Forty years on, Alice Walker’s 1982 Pulitzer Prize-winner The Color Purple stands as a landmark of American fiction. The novel has been reconceived, with varying success, as a movie (by Steven Spielberg in 1985) and a Broadway musical (2005). The stage production was revived in 2015 and has now spawned a film version.
The Color Purple (opening Christmas Day) is engaging musical entertainment, grounded in a slowly bending story arc of female empowerment. That’s a combination that will find favor with many moviegoers — though they will have to be forgiving of condensed and occasionally confusing storytelling, oddly abrupt transitions and a surfeit of song-and-dance sequences that land with little impact.
The new movie will reach a larger audience than the stage musicals did (including touring companies), an unassailable fact that doubles as economic justification. More important, dear reader, is your relationship to Walker’s painful, joyous saga of resolute Southern Black women in the first half of the 20th century, and your opinion of the stage musical. How gritty, or glossy, do you like it?

As the movie opens in 1909, Celie and her sharp, protective sister Nettie are cheerful and pragmatic teenagers in rural Georgia. Their abusive father has impregnated Celie twice, given away the babies and now sells her to Mister (Colman Domingo), a brutal, charming older farmer who caps his villainy by assaulting Nettie and chasing her away at gunpoint.

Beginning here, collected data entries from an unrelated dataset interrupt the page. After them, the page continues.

{"compound": "PbZn₃S₄", "space_group": "R3m", "method": "GGA-PBEsol", "average volume per atom [Å³ per atom]": 22.1}
{"compound": "Ba₂SrScO₆", "space_group": "Fm-3m", "method": "OFR2", "average volume per atom [Å³ per atom]": 16.6}
{"compound": "Au₈Ag₃", "space_group": "C2/m", "system": "(001) biaxial strain, ε = +3%", "method": "PET-MAD-S 1.6 (machine-learned potential)", "average volume per atom [Å³ per atom]": 18.0}
{"compound": "SnTiSSe₃", "space_group": "Pm", "method": "rVV10", "average volume per atom [Å³ per atom]": 24.6}
{"compound": "B2 magnesia", "method": "r²SCAN", "average volume per atom [Å³ per atom]": 9.0, "observed": "MgO (Fm-3m): volume 9.35 Å³/atom (300 K, diffraction)"}
{"compound": "PdCu₄Ga", "space_group": "F-43m", "method": "r²SCAN", "average volume per atom [Å³ per atom]": 12.8}
{"compound": "AgBiSiSe₄", "space_group": "I-4", "method": "PET-OMAD-S (machine-learned potential)", "average volume per atom [Å³ per atom]": 26.4}
{"compound": "K₂PdO₂", "space_group": "Immm", "method": "r²SCAN", "average volume per atom [Å³ per atom]": 16.2}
With r2SCAN meta-GGA, we obtain for CoCu$_{2}$RhTi$_{2}$ (No. 38) ((1,1) superlattice) a mean distance from Rh to its 10 nearest neighbours of 2.633 Å.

DFT results

[Sb(C2O4)(OH)(H2O)] species in an aqueous medium, seesaw, singlet, ligand bound by 2 carboxyl O; ligand, in any protonation state: oxalate by ωB97M-V/SMD//B3LYP-D4 with 12 explicit outer waters -> total intrinsic atomic orbital charge on the outer waters 0.02 e
dication [Ga(C2HO4)(H2O)5]²⁺ in water, octahedral, singlet, ligand bound by 1 carboxyl O, protonated at carboxyl O; ligand, in any protonation state: oxalate by ωB97M-V/SMD//B3LYP-D4 with 12 explicit outer waters -> total intrinsic atomic orbital charge on the outer waters 0.75 e
aqueous [In(C3H2O4)(H2O)4]⁺, octahedral, singlet, ligand bound by 2 carboxyl O; ligand, in any protonation state: malonate by ωB97M-V/SMD//B3LYP-D4 with 12 explicit outer waters -> total intrinsic atomic orbital charge on the outer waters 0.45 e
aqueous [Mg(H3SiO4)(H2O)5]⁺, octahedral, singlet, ligand bound by 1 O, protonated at O ×3; ligand, in any protonation state: silicate by ωB97M-V/SMD//B3LYP-D4 with 12 explicit outer waters -> total intrinsic atomic orbital charge on the outer waters 0.34 e
monoanion [HfCl5(H2O)]⁻ in water solution, singlet state, octahedral geometry by ωB97M-V/SMD//B3LYP-D4 with 12 explicit outer waters -> total intrinsic atomic orbital charge on the outer waters 0.06 e
dication [In(C2H3N3)(OH)(H2O)4]²⁺ in water, octahedral, singlet, ligand bound by 1 ring N, protonated at ring N; ligand, in any protonation state: 1,2,3-triazole by ωB97M-V/SMD//B3LYP-D4 with 12 explicit outer waters -> total intrinsic atomic orbital charge on the outer waters 0.50 e
aqueous [Fe(C4H5O4)(OH)(H2O)4]⁺, octahedral, sextet, ligand bound by 1 carboxyl O, protonated at carboxyl O; ligand, in any protonation state: succinate by ωB97M-V/SMD//B3LYP-D4 with 12 explicit outer waters -> total intrinsic atomic orbital charge on the outer waters 0.40 e
aqueous [Fe(C2H4NO2)(OH)(H2O)3]⁺, octahedral, sextet, ligand bound by 1 amine N and 1 carboxyl O; ligand, in any protonation state: glycinate by ωB97M-V/SMD//B3LYP-D4 with 12 explicit outer waters -> total intrinsic atomic orbital charge on the outer waters 0.36 e
aqueous [Ru(C2H8N2)(H2O)4]²⁺, octahedral, singlet, ligand bound by 2 amine N; ligand, in any protonation state: ethylenediamine by ωB97M-V/SMD//B3LYP-D4 with 12 explicit outer waters -> total intrinsic atomic orbital charge on the outer waters 0.40 e
HfCl(OH)2(H2O)4⁺ (aq), heptacoordinate PBP geometry, S = 0 by ωB97M-V/SMD//B3LYP-D4 with 12 explicit outer waters -> total intrinsic atomic orbital charge on the outer waters 0.48 e
aqueous [FeCl(OH)(H2O)4]⁺, octahedral, sextet by ωB97M-V/SMD//B3LYP-D4 with 12 explicit outer waters -> total intrinsic atomic orbital charge on the outer waters 0.44 e
[SiF5(OH)]2- (solvent: water), singlet state, octahedral geometry by ωB97M-V/SMD//B3LYP-D4 with 12 explicit outer waters -> total intrinsic atomic orbital charge on the outer waters -0.40 e
aqueous [Al(CH3O3S)(H2O)5]²⁺, octahedral, singlet, ligand bound by 1 sulfuryl O; ligand, in any protonation state: methanesulfonate by ωB97M-V/SMD//B3LYP-D4 with 12 explicit outer waters -> total intrinsic atomic orbital charge on the outer waters 0.78 e
[VO(C3H2O4)(OH)(H2O)2] species in an aqueous medium, octahedral, singlet, ligand bound by 2 carboxyl O; ligand, in any protonation state: malonate by ωB97M-V/SMD//B3LYP-D4 with 12 explicit outer waters -> total intrinsic atomic orbital charge on the outer waters 0.14 e
dication [Y(C5H7O2)(H2O)6]²⁺ in water, dodecahedral, singlet, ligand bound by 2 carbonyl O; ligand, in any protonation state: acetylacetonate by ωB97M-V/SMD//B3LYP-D4 with 12 explicit outer waters -> total intrinsic atomic orbital charge on the outer waters 0.43 e
FeCl(H2O)5⁺ (aq), octahedral, S = 2 by ωB97M-V/SMD//B3LYP-D4 with 12 explicit outer waters -> total intrinsic atomic orbital charge on the outer waters 0.32 e
CaF(H2O)7⁺ (aq), CN 8 dodecahedron, mult. = 1 by ωB97M-V/SMD//B3LYP-D4 with 12 explicit outer waters -> total intrinsic atomic orbital charge on the outer waters 0.18 e
[Al(C6H16NO3)(OH)(H2O)4]3+ (solvent: water), octahedral, singlet, ligand bound by 1 alcohol OH, protonated at alcohol O ×2, amine N and coordinated alcohol O; ligand, in any protonation state: triethanolamine by ωB97M-V/SMD//B3LYP-D4 with 12 explicit outer waters -> total intrinsic atomic orbital charge on the outer waters 0.67 e
[Ru(C4H3O6)(H2O)3] species in an aqueous medium, octahedral, doublet, ligand bound by 1 alcohol O and 2 carboxyl O, protonated at alcohol O; ligand, in any protonation state: L-tartrate by ωB97M-V/SMD//B3LYP-D4 with 12 explicit outer waters -> total intrinsic atomic orbital charge on the outer waters 0.10 e
[GeCl3(OH)] species in an aqueous medium, tetrahedral configuration, multiplicity 1 by ωB97M-V/SMD//B3LYP-D4 with 12 explicit outer waters (remark: a structure keeps a stray imaginary mode) -> total intrinsic atomic orbital charge on the outer waters 0.05 e
aqueous [Ag(NH3)4]⁺, tetrahedral, singlet by ωB97M-V/SMD//B3LYP-D4 with 12 explicit outer waters (remark: a species often fell apart among outer waters) -> total intrinsic atomic orbital charge on the outer waters 0.05 e
aqueous [Ga(CH3N5)2(OH)2(H2O)2]⁺, octahedral, singlet, ligand bound by 2 ring N, protonated at ring N ×2; ligand, in any protonation state: 5-aminotetrazolate by ωB97M-V/SMD//B3LYP-D4 with 12 explicit outer waters (remark: a structure keeps a stray imaginary mode) -> total intrinsic atomic orbital charge on the outer waters 0.33 e
[Cu(SO3)(H2O)3] species in an aqueous medium, square pyramidal, doublet, ligand bound by 2 O; ligand, in any protonation state: sulfite by ωB97M-V/SMD//B3LYP-D4 with 12 explicit outer waters -> total intrinsic atomic orbital charge on the outer waters 0.07 e
[WO(O2)3]2- (solvent: water), roughly pentagonal bipyramidal, singlet, ligand bound by 6 O; ligand, in any protonation state: peroxide by ωB97M-V/SMD//B3LYP-D4 with 12 explicit outer waters -> total intrinsic atomic orbital charge on the outer waters -0.50 e
[SnF2(OH)4]2- (solvent: water), singlet state, octahedral geometry by ωB97M-V/SMD//B3LYP-D4 with 12 explicit outer waters -> total intrinsic atomic orbital charge on the outer waters -0.63 e
aqueous [Ag(CH2N5)(H2O)], linear, singlet, ligand bound by 1 ring N; ligand, in any protonation state: 5-aminotetrazolate by ωB97M-V/SMD//B3LYP-D4 with 12 explicit outer waters -> total intrinsic atomic orbital charge on the outer waters -0.08 e
monoanion [WOF5]⁻ in water solution, singlet state, octahedral geometry by ωB97M-V/SMD//B3LYP-D4 with 12 explicit outer waters -> total intrinsic atomic orbital charge on the outer waters -0.14 e
[CaF(OH)(H2O)5] species in an aqueous medium, capped trigonal prismatic, singlet by ωB97M-V/SMD//B3LYP-D4 with 12 explicit outer waters -> total intrinsic atomic orbital charge on the outer waters -0.12 e
[RuF3(H2O)3] species in an aqueous medium, spin-1/2 octahedral complex by ωB97M-V/SMD//B3LYP-D4 with 12 explicit outer waters -> total intrinsic atomic orbital charge on the outer waters 0.15 e
[Zn(H2P2O7)(H2O)4] species in an aqueous medium, octahedral, singlet, ligand bound by 2 phosphoryl O, protonated at phosphoryl O ×2; ligand, in any protonation state: pyrophosphate by ωB97M-V/SMD//B3LYP-D4 with 12 explicit outer waters -> total intrinsic atomic orbital charge on the outer waters 0.18 e
Zn(CN)(H2O)5⁺ (aq), octahedral, singlet, ligand bound by 1 C; ligand, in any protonation state: cyanide by ωB97M-V/SMD//B3LYP-D4 with 12 explicit outer waters -> total intrinsic atomic orbital charge on the outer waters 0.34 e
dication [Al(C6H8N3O2)(H2O)3]²⁺ in water, octahedral, singlet, ligand bound by 1 amine N, 1 carboxyl O and 1 ring N, protonated at ring N; ligand, in any protonation state: L-histidinate by ωB97M-V/SMD//B3LYP-D4 with 12 explicit outer waters -> total intrinsic atomic orbital charge on the outer waters 0.57 e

As the years roll by without any news of her sister, Celie (Fantasia Barrino, displaying terrific range) doesn’t rebel against her miserable situation. Fortunately, two strong women come into her circumscribed world and rattle her perspective. The liberated blues belter Shug Avery (Taraji P. Henson), Mister’s onetime lover, settles under their roof for a few days, long enough to kindle a spark with Celie. The fearless Sofia (Danielle Brooks), who marries Mister’s son Harpo, announces her independence the moment she hits the screen and carves it in stone with the foot-stomping anthem “Hell No!”

The first challenge of adapting The Color Purple — as with any story that involves subjugation and domestic violence — is portraying the characters’ suffering without either glorifying (i.e., wallowing in it) or cheapening it. That’s an especially tough tone to nail in a musical, but director Blitz Bazawule (co-director of Beyoncé’s Black Is King) succeeds in making us feel the sting of Mister’s slaps and blows without robbing Celie of our respect.